Existing zip tools seem to behave differently in this
> respect. Are we simply interested in the lowest common denominator of
> the binary stream plus name? I know zip files are often composed
> from files in a filesystem, but they are also frequently generated
> directly from strems without touching the filesystem.
What do others call such a collection... without calling it a file?
Pragmatically it is likely to end up as a file on disk?

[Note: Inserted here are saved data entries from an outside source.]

Relaxed structures: HfZr2TiO8

One point defect at a time was put into HfZr2TiO8: O vacancy (site 4 of 4); Ti-on-Zr antisite (site 1 of 2). The perfect cell has 24 atoms. Its lattice was held, and the atoms relaxed.

HfZr2TiO8 (Cmm2), relaxed in PBE (VASP):
{"group": "Cmm2", "cell": {"a": 6.819, "b": 6.828, "c": 6.376}, "sites": [["Hf", "2a", 0, 0, 0.2547], ["O", "4d", 0.1935, 0, 0.0023], ["O", "4d", 0.2038, 0, 0.4978], ["O", "4e", 0, 0.3084, 0.2631], ["O", "4e", 0, 0.3104, 0.7365], ["Ti", "2b", 0, 0.5, 0.4998], ["Zr", "2a", 0, 0, 0.7448], ["Zr", "2b", 0, 0.5, 0.0012]]}

A neutral O vacancy (site 4 of 4) in HfZr2TiO8 (Cmm2), 24-atom cell, relaxed in PBE (VASP):
23
Lattice="6.8186 0 0 0 -6.828 0 -3.4093 3.414 -6.3756" pbc="T T T"
O -2.093 -3.414 -6.373
O -1.34 0 -6.332
Zr 3.419 -3.414 -4.768
O 0.078 -2.123 -4.68
O 3.359 -1.299 -4.705
Zr -0.012 0 -4.736
O 3.359 1.299 -4.705
O 0.078 2.123 -4.68
Ti 0.194 -3.414 -3.186
O 4.607 -3.414 -3.174
O -1.392 0 -3.173
O 1.396 0 -3.176
Ti 3.36 0 -3.188
O 3.359 -5.513 -1.669
O 0.076 -4.717 -1.695
O 0.076 -2.111 -1.695
O 3.359 -1.315 -1.669
Hf 3.393 -3.414 -1.594
Hf 0 0 -1.63
O 5.486 0 -0.073
Zr -0.007 -3.414 -0.014
O 4.715 -3.414 -0.043
Zr 3.421 0 0

A neutral Ti-on-Zr antisite (site 1 of 2) in HfZr2TiO8 (Cmm2), 24-atom cell, relaxed in PBE (VASP):
24
Lattice="6.8186 0 0 0 -6.828 0 -3.4093 3.414 -6.3756" pbc="T T T"
Ti -0.014 -3.297 -6.226
Zr 3.395 0.023 -6.25
O -0.014 -2.094 -4.857
Zr 3.395 -3.418 -4.769
Zr -0.014 0.085 -4.762
O -0.014 2.187 -4.813
O 3.395 -1.296 -4.66
O 3.395 1.331 -4.713
O 1.999 -3.429 -3.175
O 4.791 -3.429 -3.175
O -1.392 0.01 -3.177
O 1.363 0.01 -3.177
Ti -0.014 -3.465 -3.074
Ti 3.395 -0.081 -3.004
O -0.014 -4.723 -1.704
O -0.014 -2.12 -1.698
O 3.395 -1.323 -1.657
O 3.395 -5.567 -1.57
Hf 3.395 -3.454 -1.613
Hf -0.014 -0.033 -1.605
O 1.36 -6.809 -0.025
O 5.43 -6.809 -0.025
O 2.068 -3.403 -0.023
O 4.722 -3.403 -0.023

Relaxed structures: Fdd2 PtF4(010) on P63/mmc MoTe2(0001)

3 cells of PtF4(010) on 7 of MoTe2(0001), with [103] along [5-4-10]; the film is strained by +1.6% and −2.1% in the plane and +0.1% along its normal. The learned potential PET-MAD placed the film on the substrate, for up to three pairs of terminations. DFT then relaxed up to 6 Å on each side of the interface, with the rest of the substrate held and the rest of the film rigid, and the same atoms of each slab alone.

The strained slab of Fdd2 PtF4(010) alone (96 F and 24 Pt atoms), relaxed in r2SCAN+rVV10:
120
Lattice="-1.7729 9.2123 0 -7.0916 -6.1415 0 0 0 33.6" pbc="T T F"
F -4.066 -2.989 7.149
F -7.608 1.117 7.148
F -2.289 2.132 7.15
F -1.313 4.671 7.549
F -3.09 -0.451 7.557
F -6.638 3.639 7.554
F -5.862 -0.697 8.193
F -0.544 0.318 8.195
F -4.093 4.418 8.189
Pt -7.601 -0.122 8.544
Pt -2.281 0.898 8.55
Pt -5.831 4.989 8.548
F -5.979 -3.49 8.907
F -4.205 1.62 8.918
F -2.432 6.737 8.917
F -3.354 -2.732 9.753
F -6.896 1.365 9.754
F -1.578 2.391 9.753
F -7.603 -1.38 10.123
F -2.28 -0.364 10.125
F -5.83 3.734 10.129
Pt -6.982 -3.209 10.567
Pt -5.21 1.904 10.574
Pt -3.441 7.017 10.572
F -6.446 -4.935 11.13
F -4.671 0.179 11.132
F -2.898 5.29 11.125
F -5.364 -2.383 11.418
F -3.591 2.735 11.42
F -1.82 7.847 11.42
F -2.706 -1.798 12.223
F -7.146 -0.222 12.246
F -1.822 0.804 12.246
F -6.251 2.295 12.223
F -0.937 3.317 12.216
F -5.373 4.896 12.246
Pt -4.289 -2.769 13.036
Pt -7.835 1.325 13.036
Pt -2.516 2.349 13.036
F -4.941 -1.027 13.85
F -8.486 3.067 13.85
F -3.168 4.091 13.85
F -5.739 -3.657 13.854
F -3.966 1.461 13.854
F -2.193 6.579 13.854
F -7.507 -1.61 14.603
F -2.188 -0.586 14.603
F -6.717 1.024 14.628
F -1.398 2.048 14.628
F -5.734 3.508 14.603
F -4.944 6.142 14.628
Pt -6.066 -0.72 15.434
Pt -0.747 0.303 15.434
Pt -4.293 4.398 15.434
F -5.317 -2.253 16.24
F -3.545 2.865 16.24
F -1.772 7.983 16.24
F -6.27 -4.85 16.257
F -4.497 0.268 16.257
F -2.724 5.386 16.257
F -2.65 -1.744 17.036
F -7.16 -0.241 17.015
F -1.841 0.783 17.015
F -6.196 2.35 17.036
F -0.877 3.374 17.036
F -5.387 4.877 17.015
Pt -3.403 -0.21 17.838
Pt -6.949 3.884 17.838
Pt -1.63 4.908 17.838
F -5.827 -3.586 18.652
F -4.852 -1.098 18.656
F -4.054 1.532 18.652
F -8.398 2.996 18.656
F -3.079 4.02 18.656
F -2.281 6.65 18.652
F -7.603 -1.535 19.43
F -2.285 -0.511 19.43
F -6.62 0.949 19.405
F -1.302 1.973 19.405
F -5.831 3.583 19.43
F -4.848 6.067 19.405
Pt -6.952 -3.279 20.236
Pt -5.179 1.839 20.236
Pt -3.407 6.957 20.236
F -6.344 -4.825 21.067
F -4.571 0.293 21.067
F -2.799 5.411 21.067
F -5.466 -2.335 21.329
F -3.693 2.783 21.329
F -1.92 7.9 21.329
F -2.833 -1.769 21.703
F -6.378 2.325 21.703
F -1.06 3.349 21.703
F -7.216 -0.33 22.318
F -1.897 0.693 22.318
F -5.443 4.788 22.318
Pt -4.184 -2.668 22.849
Pt -7.729 1.426 22.849
Pt -2.411 2.45 22.849
F -4.701 -0.759 23.33
F -8.247 3.335 23.33
F -2.928 4.359 23.33
F -6.332 1.556 24.194
F -1.013 2.58 24.194
F -4.559 6.674 24.194
F -5.388 -3.332 24.254
F -3.615 1.786 24.254
F -1.842 6.904 24.254
Pt -6.701 -4.793 25.021
Pt -4.928 0.325 25.021
Pt -3.155 5.443 25.021
F -6.311 -0.806 25.547
F -0.992 0.218 25.547
F -4.538 4.312 25.547
F -3.62 -0.708 25.859
F -7.166 3.386 25.859
F -1.847 4.41 25.859
F -6.829 -3.709 26.524
F -5.056 1.409 26.524
F -3.283 6.527 26.524

Relaxed crystal structures

Tb2CoOs3 (R-3m), relaxed in r2SCAN:
{"group": "R-3m", "cell": {"a": 5.265, "c": 13.007}, "sites": [["Tb", "6c", 0, 0, 0.376], ["Co", "3a", 0, 0, 0], ["Os", "9d", 0.5, 0, 0.5]]}

Zr3MnOs2 (P4/mmm), relaxed in r2SCAN:
{"group": "P4/mmm", "cell": {"a": 3.247, "c": 10.166}, "sites": [["Zr", "1a", 0, 0, 0], ["Zr", "2g", 0, 0, 0.3247], ["Mn", "1d", 0.5, 0.5, 0.5], ["Os", "2h", 0.5, 0.5, 0.1628]]}

Zr3MnOs2 (P-3m1), relaxed in r2SCAN:
{"group": "P-3m1", "cell": {"a": 4.659, "c": 5.717}, "sites": [["Mn", "1a", 0, 0, 0], ["Os", "2d", "1/3", "2/3", 0.3249], ["Zr", "1b", 0, 0, 0.5], ["Zr", "2d", "1/3", "2/3", 0.8246]]}

Cs3OsO4 (I4/mmm), relaxed in r2SCAN:
{"group": "I4/mmm", "cell": {"a": 6.835, "c": 7.935}, "sites": [["Cs", "2a", 0, 0, 0], ["Cs", "4d", 0, 0.5, 0.25], ["Os", "2b", 0, 0, 0.5], ["O", "8h", 0.3097, 0.3097, 0]]}

Cs3OsO4 (Pnma), relaxed in r2SCAN:
{"group": "Pnma", "cell": {"a": 12.367, "b": 9.77, "c": 6.205}, "sites": [["Cs", "4c", 0.3832, 0.25, 0.6825], ["Cs", "8d", 0.3732, 0.0001, 0.2036], ["Os", "4c", 0.1264, 0.25, 0.2233], ["O", "8d", 0.1174, 0.058, 0.2054], ["O", "4c", 0.2451, 0.25, 0.0593], ["O", "4c", 0.0421, 0.25, 0.4585]]}

Cs3TaO4 (Pmmn), no spin, relaxed in r2SCAN:
{"group": "Pmmn", "origin": 2, "cell": {"a": 6.555, "b": 9.066, "c": 6.815}, "sites": [["Cs", "2a", 0.25, 0.25, 0.2121], ["Cs", "4e", 0.25, 0.005, 0.7211], ["Ta", "2b", 0.25, 0.75, 0.2881], ["O", "4e", 0.25, 0.5794, 0.1376], ["O", "4f", 0.5216, 0.25, 0.5501]]}

Rb2BaOsO6 (R-3), relaxed in r2SCAN:
{"group": "R-3", "cell": {"a": 6.298, "c": 15.392}, "sites": [["Rb", "6c", 0, 0, 0.2502], ["Ba", "3a", 0, 0, 0], ["Os", "3b", 0, 0, 0.5], ["O", "18f", 0.0571, 0.5142, 0.236]]}

Rb2BaOsO6 (C2/m), relaxed in r2SCAN:
{"group": "C2/m", "cell": {"a": 10.898, "b": 6.287, "c": 6.302, "beta": 125.29}, "sites": [["Rb", "4i", 0.2496, 0, 0.7494], ["Ba", "2a", 0, 0, 0], ["Os", "2d", 0, 0.5, 0.5], ["O", "4i", 0.2926, 0, 0.2745], ["O", "8j", 0.0092, 0.2921, 0.3022]]}

Relaxed structures from a DFT study of the gas-phase addition WO2Cl2 + SiH4 → WH(O)(SiH3O)Cl2

They can include metastable forms and fragments. Learned potentials proposed many of the starting structures.

A free molecule (2 Cl, 4 H, 2 O, 1 Si and 1 W atoms, singlet), relaxed in ωB97X-D3(BJ):
10
pbc="F F F"
W 0.936 -0.366 -1.042
Cl -0.264 -2.145 -1.802
Cl 2.249 0.502 0.629
H 1.885 -1.685 -0.534
O 1.641 0.254 -2.428
O -0.545 0.559 -0.386
Si -1.316 0.694 1.087
H -2.766 0.821 0.823
H -1.035 -0.528 1.881
H -0.784 1.893 1.771
Relaxed structures: Ag3Sn with Pb on 2 of 6 Sn sites

The cell and atoms relaxed within their starting symmetry. The learned potential PET-MAD chose the sites of any additives.

The crystal (Ag18Pb2Sn4), relaxed in r2SCAN:
{"group": "P-1", "cell": {"a": 7.139, "b": 7.738, "c": 9.366, "alpha": 79.48, "beta": 86.38, "gamma": 65.09}, "sites": [["Ag", "2i", 0.0247, 0.3596, 0.1414], ["Ag", "2i", 0.1157, 0.6905, 0.5581], ["Ag", "2i", 0.1402, 0.3043, 0.6891], ["Ag", "2i", 0.1874, 0.0295, 0.9678], ["Ag", "2i", 0.2039, 0.6443, 0.1095], ["Ag", "2i", 0.303, 0.9747, 0.5277], ["Ag", "2i", 0.3518, 0.7022, 0.7969], ["Ag", "2i", 0.4537, 0.0222, 0.2329], ["Ag", "2i", 0.4746, 0.6372, 0.3673], ["Pb", "2i", 0.3938, 0.3044, 0.9457], ["Sn", "2i", 0.0615, 0.9697, 0.2771], ["Sn", "2i", 0.2809, 0.3611, 0.386]]}

Relaxed point defects in ThSnI6 (P21/m)

Each is one defect in a periodic cell, named by the atoms that it adds and removes. Nearby atoms may have rearranged, and its site needn't be the most stable one. Unless it was free, the lattice is the bulk crystal's, which may come from another functional.

In in place of one Sn atom (I36InSn5Th6, charge -1), loosely relaxed in r2SCAN+rVV10:
48
Lattice="0 9.9651 0 -10.9381 0 6.9774 4.3481 0 13.9709" pbc="T T T"
I -1.054 5.628 1.46
I -1.039 9.317 1.472
I -3.236 2.47 2.373
I -3.166 7.459 4.576
I 1.033 7.465 4.576
I -5.29 0.616 5.465
I -1.142 0.642 5.508
I -5.224 4.299 5.478
I -1.12 4.323 5.5
Sn -5.534 7.722 6.741
Th -1.093 7.444 6.87
Th -9.872 7.455 6.858
In -7.669 2.548 7.061
Th -3.275 2.504 7.096
Sn 1.07 2.507 7.206
I 1.029 5.624 8.41
I -7.82 5.65 8.355
I -7.81 9.326 8.373
I 1.007 9.282 8.41
I -3.15 5.641 8.483
I -3.158 9.304 8.483
I -10.037 2.498 9.396
I -5.306 2.484 9.357
I -1.105 2.48 9.391
I -5.396 7.461 11.511
I 3.24 7.469 11.536
I -1.181 7.467 11.588
I -7.552 0.644 12.474
I -3.375 0.629 12.477
I -7.535 4.297 12.471
I -3.374 4.322 12.466
I 1.124 4.296 12.547
I 1.11 0.655 12.552
Sn -7.668 7.497 13.666
Sn 1.091 7.564 13.731
Th -3.31 7.455 13.851
Th -5.475 2.471 14.043
Th 3.272 2.491 14.073
Sn -1.105 2.57 14.245
I -5.417 5.624 15.434
I -1.244 5.624 15.443
I -5.422 9.297 15.429
I -1.256 9.271 15.438
I -7.604 2.466 16.311
I -3.415 2.473 16.395
I -3.382 7.476 18.557
I -5.707 0.599 19.423
I -5.709 4.387 19.401

In in place of one Sn atom (I36InSn5Th6, charge +1), loosely relaxed in r2SCAN+rVV10:
48
Lattice="0 9.9651 0 -10.9381 0 6.9774 4.3481 0 13.9709" pbc="T T T"
I -0.933 5.6 1.406
I -1.032 9.35 1.496
I -3.176 2.486 2.327
I -3.254 7.393 4.563
I 0.989 7.442 4.621
I -1.211 4.266 5.44
I -1.196 0.604 5.463
I -5.37 0.691 5.467
I -5.535 4.265 5.589
Sn -5.464 7.884 6.686
Th -9.897 7.587 6.815
Th -1.133 7.402 6.882
Th -3.234 2.445 7.067
Sn 1.134 2.45 7.236
In -7.613 3.429 7.495
I -3.246 5.585 8.446
I 0.966 5.585 8.416
I 0.957 9.243 8.44
I -7.82 9.358 8.362
I -3.219 9.32 8.49
I -7.732 5.932 8.643
I -9.751 2.479 9.224
I -5.549 2.43 9.263
I -1.206 2.462 9.389
I 3.345 7.343 11.513
I -1.188 7.402 11.549
I -5.418 7.441 11.555
I -3.39 0.601 12.442
I -3.399 4.279 12.434
I -7.586 0.609 12.512
I 1.155 0.575 12.472
I 1.227 4.246 12.472
I -7.575 4.26 12.519
Sn -7.698 7.472 13.726
Sn 1.006 7.533 13.668
Th -3.318 7.419 13.844
Th 3.24 2.411 13.995
Th -5.467 2.434 14.056
Sn -1.141 2.52 14.177
I -5.384 5.573 15.441
I -1.209 5.584 15.374
I -1.212 9.243 15.378
I -5.404 9.268 15.435
I -7.601 2.448 16.338
I -3.351 2.419 16.354
I -3.375 7.519 18.561
I -5.629 0.622 19.398
I -5.353 4.287 19.519

In in place of one Sn atom (I36InSn5Th6, atomic moments summing to 0.7 μB), relaxed in r2SCAN+rVV10:
48
Lattice="0 9.9651 0 -10.9381 0 6.9774 4.3481 0 13.9709" pbc="T T T"
I -1.002 5.627 1.455
I -1.034 9.313 1.484
I -3.206 2.475 2.35
I -3.22 7.446 4.568
I 1.008 7.452 4.595
I -1.196 0.631 5.486
I -5.39 0.652 5.505
I -5.377 4.28 5.513
I -1.188 4.312 5.476
Sn -5.493 7.795 6.728
Th -1.12 7.428 6.869
Th -9.861 7.497 6.858
Th -3.277 2.487 7.083
Sn 1.086 2.48 7.224
In -7.656 2.924 7.238
I -3.201 5.61 8.449
I 0.985 5.611 8.41
I -7.8 9.275 8.435
I 0.964 9.269 8.413
I -7.764 5.677 8.459
I -3.199 9.324 8.471
I -9.899 2.467 9.339
I -5.438 2.464 9.315
I -1.171 2.471 9.392
I -5.416 7.444 11.528
I 3.324 7.459 11.535
I -1.178 7.446 11.571
I -3.391 4.305 12.446
I -7.576 0.624 12.498
I -3.388 0.613 12.462
I 1.16 0.635 12.499
I -7.56 4.28 12.5
I 1.19 4.29 12.499
Sn -7.678 7.493 13.693
Sn 1.067 7.565 13.7
Th -3.313 7.443 13.838
Th -5.477 2.454 14.046
Th 3.276 2.467 14.043
Sn -1.109 2.563 14.203
I -5.396 5.603 15.432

>>> 1.1. A compression algorithm shall be provided which is usable without
>>> infringing any existent patent.
>> The goal should not be that the algorithm is free of IPR but that the
>> users of the standard may practice the algorithm without payment of
>> royalties. For example, the owner of the patent could pledge not to
>> assert their patents for implementors of the standard. Royalty-free and
>> IPR-free are not the same thing, though they are often confused.
> Agreed. But I wouldn't like to throw away the desirability of using
> algorithms which are patent-free. Pledges, covenants, promises etc
> are all a bit second-best. Perhaps the statement 1.2 below (modified
> slightly) is sufficient
How about 'unencumbered'?
I'd be happy with the later one inserted here. I think the aim is
clear, no problem with wordsmithing it.
>>> 2. The packaged entity shall hold one or more file.
>> OK. This needs further specification: A file has a name, metadata (date,
>> permissions, archive bit?) as well as contents. Detailed requirements?
> yes. Minor point, but I would have thought the packaged entities are
> the things which are packaged within the package entity. And its the
> nature of these "packaged entities" - files, streams or what have you
> - which we should detail.
1. Are we into metadata? Is this going too far into implementation?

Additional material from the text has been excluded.